Hmm, so this means ALU:TEX is 5:1 (in terms of cycles) rather than 4:1 as it has been for years now. So perhaps there's something in those patent applications that I've linked several times
I expect this will be fine for games, 80 TMUs in Cypress seem to be wasted anyway.
Compute applications which depend on L1->ALU bandwidth might be a bit constrained. Though there's always the possibility that TEX->ALUs could be beefed-up. If, as one of the patent applications seems to suggest, ALU's can write to the L1s, then that'll be more interesting...
2 polys per clock is definitely what we want to see.
After Barts's revealing that 16 ROPs ~ 32 ROPs as far as performance goes, I think it's reasonable to expect Cayman to be significantly more bandwidth efficient, and for 32 Cayman ROPs to be worth significantly more than 32 Cypress ROPs.
I can't see anything here that looks faked, and I'm cautiously optimistic it'll work out well...
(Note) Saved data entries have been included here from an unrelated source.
| formula | space group | theory | remark | magnetic moment [μB per atom] |
|---|---|---|---|---|
| Y2CoNi5 intermetallic | R3m | r2SCAN meta-GGA | the magnetic order is undecided | 0.28 |
| silver mercury indium telluride AgHg2InTe4 | I-42m | r²SCANh | - | 0.00 |
| HfNbNi6 intermetallic | P-6m2 | r2SCAN meta-GGA | - | 0.00 |
| BiCuOS | P4/nmm | HSE06 hybrid DFT | - | 0.00 |
| Ce2Rh6Be | Fm-3m | r2SCAN meta-GGA | - | 0.00 |
| Sr24AlIr7O48 | P1 | r2SCAN meta-GGA | the magnetic order is undecided | 0.00 |
| HfTi2Tc intermetallic | Immm | r2SCAN meta-GGA | - | 0.00 |
| RbAsH2 | Pmmn | r²SCAN+rVV10 | - | 0.00 |
| Cu8In7VSe8S8 | C2 | r²SCANh | - | 0.06 |
| La10Sn3Bi3 | P-62m | r²SCAN+rVV10 | - | 0.40 |
| Ba24Sr11TiO36 | P1 | r2SCAN meta-GGA | the magnetic order is undecided | 0.01 |
| Fe3Co7 intermetallic | C2/m | r2SCAN meta-GGA | - | 2.20 |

Simulation summary

We ran DFT-HSE06 on a neutral cobalt antisite on the platinum site (site 4 of 4) in CoPt4Ni3Si8 (cobalt platinum nickel silicide) (Pm) (relative to the pure elements, supercell of 32 atoms) (remark: doubtful: it includes the strain energy of another functional's geometry) and found that its defect formation energy is 1.00 eV.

DFT results

compound	space group	system	method	remark	result
SrH4N2	Fddd, no. 70	Sr-site Rb, 1 out of 4	LAK	doubtful	net magnetic moment of the simulation cell (spin only) 1 μ_B
strontium tin oxide (SrSnO2)	Pmmn, no. 59	-	r2SCAN	-	hole conductivity effective mass (directional harmonic mean) 1.623 m_e
Ge8SSe2Te5	Pm, no. 6	neutral antisite Se on the Te sublattice (site 5 of 5), 32-atom cell, chemical potentials of the pure elements	r2SCAN	-	formation energy -0.2 eV
CuAsSe2	Pnma, no. 62	nanosheet, 1 monolayer	r2SCAN+D3(BJ)	-	ionization energy 4.5 eV
Cs2RhF4Cl2	I4/mmm, no. 139	neutral Cl interstitial, cell size N_atoms = 36	MS1	-	calculated maximum gap around the Fermi energy 1.320 eV; calculated energy gap between occupied and unoccupied states 0.000 eV
intermetallic LaMnAl3	Pm-3m, no. 221	-	PET-OMat-S (machine-learned potential)	-	volume per atom 20 Å3/atom
La3Co	Pnma	(001) surface, 6.5 Å film	r2SCAN+rVV10	-	work function Φ 2.6 eV
ordered YAs0.2Sb0.8	I4/mmm, no. 139	(001) face, film 15.1 angstroms in thickness	PBEsol	-	surface formation energy 0.6 J/m^2
molybdenum cobalt nickel silicide (MoCoNi2Si5)	I-4m2, no. 119	(100) face, film 5.6 angstroms in thickness	PBEsol	-	surface formation energy 1.9 J/m^2
ordered InSe0.75S0.25	-	neutral Se vacancy (site 3 of 6) in a sheet, 32-atom cell, chemical potentials of the pure elements	PBEsol+D3	doubtful: it includes the strain energy of another functional's geometry	formation energy 2.2 eV
intermetallic Au6CuSn12	R-3, no. 148	(10-11) face, film 7.7 angstroms in thickness	TM	-	near-Fermi-level density of states (DOS, window half-width ≈ 0.2 eV) 0.413 states/eV per atom
TiVSi4	C2/m	(001) surface, 21.2 Å film	LDA	doubtful: it includes the strain energy of another functional's geometry	surface formation energy 1.7 J/m^2
iron silicide (Fe5Si3)	Im-3m, no. 229	Fe-site Mn (next to 8 Fe), 20% Mn doping	PBEsol	-	lattice constant a 5.487 Å; average distance from the dopant site to its 8 nearest neighbors 2.376 Å; relative change in mean atomic volume 0.244 %
SnGe11	C222	neutral Ge vacancy (site 2 of 5), 24-atom cell, Sn-rich	r2SCAN	-	formation energy 2.7 eV
BeAg2SiSe4	I-4, no. 82	-	PBEsol	-	hole conductivity effective mass (directional harmonic mean) 0.336 m_e; arithmetic mean of the Voigt and Reuss shear moduli 20.05 GPa; Young's modulus (Voigt–Reuss–Hill average) 54.60 GPa; second-order elastic constant C11 91.03 GPa; second-order elastic constant C12 58.50 GPa; second-order elastic constant C13 55.68 GPa
intermetallic ThIrBi	F-43m, no. 216	(110) face, film 4.8 angstroms in thickness	HISS	-	calculated lowest direct bandgap 0.820 eV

One possible arrangement?:
- 30 SIMDs - each 16 ALUs with 64 ALU lanes
- 12 octo-TMUs - totalling 96 TMUs
- Each set of 10 SIMDs has 4 octo-TMUs
Or?:
- 30 SIMDs - each 16 ALUs with 64 ALU lanes
- 12 octo-TMUs - totalling 96 TMUs
- Each set of 15 SIMDs has 6 octo-TMUs
I dare say the latter accords with 2 polys per clock.